At least 2 million bpd of supply needs to be removed from second quarter balances in order to see stabilization in oil prices, if Libya’s shut-in 1.1 million bpd production comes back online, the company believes.

The supply overhang from the first quarter will also have to be worked down before a recovery in price can manifest, according to Rystad Energy.

The company also made some predictions regarding the OPEC deal.

“In our no-deal scenario, which is the least likely of the three, OPEC does not agree on additional cuts and extends the current production agreement through 2020. Such a development would imply a huge surplus of 1.8 million bpd for liquids in the second quarter of 2020, and 1.9 million bpd for crude, which could send Brent prices as low as $40. In all of our scenarios, Libya’s production is assumed to return to its normal 1.2 million bpd in Apr-20,” said the company.

Deepening the cuts is a more likely outcome and Rystad Energy has two scenarios for an OPEC deal.

“In a low-level compromise, production cuts are only increased by 0.6 million bpd in the second quarter on top of an extension of the current production agreement, we see the stock of liquids building at 1.3 million bpd and crude at 1.5 million bpd. Brent would see continued downwards pressure and test the $50 mark quickly, with low 40s Brent prices a probability in the second quarter.”

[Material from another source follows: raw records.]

Calculated properties

Crystal  Space group  System  Theory  Result
Al4Cu2Ag  Cmmm  -  PET-OMat-S (machine-learned potential)  Voigt–Reuss–Hill shear modulus 27.78 GPa; E_Hill 75.85 GPa; VRH Poisson's ratio 0.365; longitudinal sound velocity vl (polycrystalline) 5.007 km/s; S-wave velocity of the polycrystalline material 2.308 km/s; Debye temperature (elastic) 309.9 K
Al3In2PAs4  Imm2  -  MACE-MPA-0+D3(BJ) (machine-learned potential)  Voigt–Reuss–Hill shear modulus 29.80 GPa; E_Hill 79.16 GPa; VRH Poisson's ratio 0.328; empirical Vickers hardness estimate 4.499 GPa; longitudinal sound velocity vl (polycrystalline) 5.162 km/s; S-wave velocity of the polycrystalline material 2.610 km/s
InB3P3As  Cm  -  PET-OMat-S (machine-learned potential)  Voigt–Reuss–Hill shear modulus 58.84 GPa; E_Hill 148.2 GPa; VRH Poisson's ratio 0.260; empirical Vickers hardness estimate 8.884 GPa; longitudinal sound velocity vl (polycrystalline) 6.566 km/s; S-wave velocity of the polycrystalline material 3.742 km/s
Ti3Pt2Ni  P21/m  -  SevenNet-0 (machine-learned potential)  Voigt–Reuss–Hill shear modulus 30.49 GPa; E_Hill 85.93 GPa; VRH Poisson's ratio 0.409; longitudinal sound velocity vl (polycrystalline) 4.313 km/s; S-wave velocity of the polycrystalline material 1.689 km/s; Debye temperature (elastic) 229.4 K
TiP (titanium monophosphide)  Fm-3m  keeping the ScP lattice  MACE-MPA-0 (machine-learned potential)  Voigt–Reuss–Hill shear modulus 49.01 GPa; E_Hill 107.8 GPa; C11 114.5 GPa; C12 10.11 GPa; C44 46.98 GPa; VRH Poisson's ratio 0.100
NiPtTi2Si2  R3m  -  PET-OMat-S (machine-learned potential)  Voigt–Reuss–Hill shear modulus 81.18 GPa; E_Hill 208.8 GPa; C11 271.5 GPa; C12 112.8 GPa; C13 101.8 GPa; C33 290.2 GPa
Ni6Pd5Ir  Pmm2  -  MACE-MPA-0 (machine-learned potential)  Voigt–Reuss–Hill shear modulus 54.86 GPa; E_Hill 149.6 GPa; VRH Poisson's ratio 0.363; longitudinal sound velocity vl (polycrystalline) 4.760 km/s; S-wave velocity of the polycrystalline material 2.207 km/s; Debye temperature (elastic) 313.0 K
GaNiIrLi  F-43m  keeping the MgIrNiGa lattice  PET-OMat-S (machine-learned potential)  Voigt–Reuss–Hill shear modulus 48.48 GPa; E_Hill 123.8 GPa; C11 130.3 GPa; C12 73.59 GPa; C44 69.41 GPa; VRH Poisson's ratio 0.277
Ag4SnSiS6  Cm  -  PET-OMat-S (machine-learned potential)  Voigt–Reuss–Hill shear modulus 13.78 GPa; E_Hill 37.81 GPa; VRH Poisson's ratio 0.372; longitudinal sound velocity vl (polycrystalline) 3.848 km/s; S-wave velocity of the polycrystalline material 1.737 km/s; Debye temperature (elastic) 204.1 K
SnOsVLi  F-43m  keeping the LiNbOsSn lattice  DFT (PBEsol)  Voigt–Reuss–Hill shear modulus 41.58 GPa; E_Hill 112.5 GPa; C11 181.0 GPa; C12 100.9 GPa; C44 42.64 GPa
HRhS2  Pmn21  -  PET-MAD-S 1.6+D3(BJ) (machine-learned potential)  Voigt–Reuss–Hill shear modulus 31.21 GPa; E_Hill 75.39 GPa; VRH Poisson's ratio 0.208
ReNb8  I4/mmm  -  GFN1-xTB (tight binding)  Voigt–Reuss–Hill shear modulus 45.21 GPa; E_Hill 118.3 GPa; C11 148.1 GPa; C12 76.10 GPa; C13 80.60 GPa; C33 159.2 GPa
Ni8RhFe3  C2/m  -  MACE-MPA-0 (machine-learned potential)  Voigt–Reuss–Hill shear modulus 99.19 GPa; E_Hill 257.0 GPa; VRH Poisson's ratio 0.295; longitudinal sound velocity vl (polycrystalline) 6.204 km/s; S-wave velocity of the polycrystalline material 3.342 km/s; Debye temperature (elastic) 491.7 K
CH4N2S  P4/nmm  -  rev-vdW-DF2  Voigt–Reuss–Hill shear modulus 8.24 GPa; E_Hill 21.90 GPa; C11 29.12 GPa; C12 12.28 GPa; C13 16.97 GPa
GaRh6Zr  P4/mmm  -  PET-OMat-S (machine-learned potential)  Voigt–Reuss–Hill shear modulus 80.37 GPa; E_Hill 212.8 GPa; C11 329.7 GPa; C12 99.74 GPa; C13 173.2 GPa; C33 259.1 GPa
IrTeBr  P3m1  -  DFT-LDA  Voigt–Reuss–Hill shear modulus 20.50 GPa; E_Hill 52.07 GPa; C11 126.5 GPa; C12 44.17 GPa; C13 24.08 GPa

monoclinic TiSn2Si3O12 (space group P2) by PBEsol (remark: doubtful) -> hole mass (harmonic mean over directions) 6.012 m_e
monoclinic SnGeSi4 (space group Cm) by PBEsol (remark: doubtful: the gap is so narrow that the bands may be inverted) -> hole mass (harmonic mean over directions) 0.158 m_e
Pb2SiGeO8 (space group Pm) by LDA (remark: doubtful) -> hole mass (harmonic mean over directions) 3.296 m_e
orthorhombic Ba2YScSe5 (space group Cmc21) by PBEsol -> hole mass (harmonic mean over directions) 0.457 m_e
tetragonal Rb4AlGa3O8 (space group P-4m2) by PBEsol (remark: doubtful) -> hole mass (harmonic mean over directions) 2.485 m_e
monoclinic HfSSe (space group P21/m) by rev-vdW-DF2 -> hole mass (harmonic mean over directions) 0.297 m_e
monoclinic Hf3S5Se (space group Cm) by GLLB-SC -> hole mass (harmonic mean over directions) 0.617 m_e
monoclinic PbCdHgSeTe2 (space group Cm) by PBEsol -> hole mass (harmonic mean over directions) 0.581 m_e
monoclinic AgSbBr4 (space group P2/m) by LDA (remark: doubtful) -> hole mass (harmonic mean over directions) 1.367 m_e
monoclinic HfZrSeS5 (space group Pm) by LDA -> hole mass (harmonic mean over directions) 0.593 m_e
tetragonal LaGe2TaO8 (space group I-4m2) by PBE (remark: doubtful) -> hole mass (harmonic mean over directions) 0.842 m_e
monoclinic ordered Hf0.5Zr0.5Cl4 (space group P2) by PBE (remark: doubtful) -> hole mass (harmonic mean over directions) 2.098 m_e
monoclinic YScTaNbO8 (space group P2) by PBE (remark: doubtful) -> hole mass (harmonic mean over directions) 3.027 m_e
monoclinic BiSbSeTe2 (space group Pm), atomically thin sheet, 2 monolayers by r²SCAN+D3(BJ) (remark: doubtful) -> hole mass (harmonic mean over directions) 1.873 m_e
trigonal SrPb2F6 (space group P-3m1) by GLLB-SC -> hole mass (harmonic mean over directions) 5.561 m_e
triclinic W2MoTeO12 (space group P1) by PBE (remark: doubtful) -> hole mass (harmonic mean over directions) 1.760 m_e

“In the scenario aligned with OPEC’s proposal, production cuts are extended by 1 million bpd in the next quarter, on top of the current agreement’s extension. Large stock builds are still inevitable, with liquids reaching 1 million bpd and crude 1.1 million bpd for the quarter. Brent would continue to see downwards pressure with the $50 mark threatened when Libyan production returns, but the deterioration in oil prices may be halted in this scenario as long as Libyan output remains shut-in,” said the company.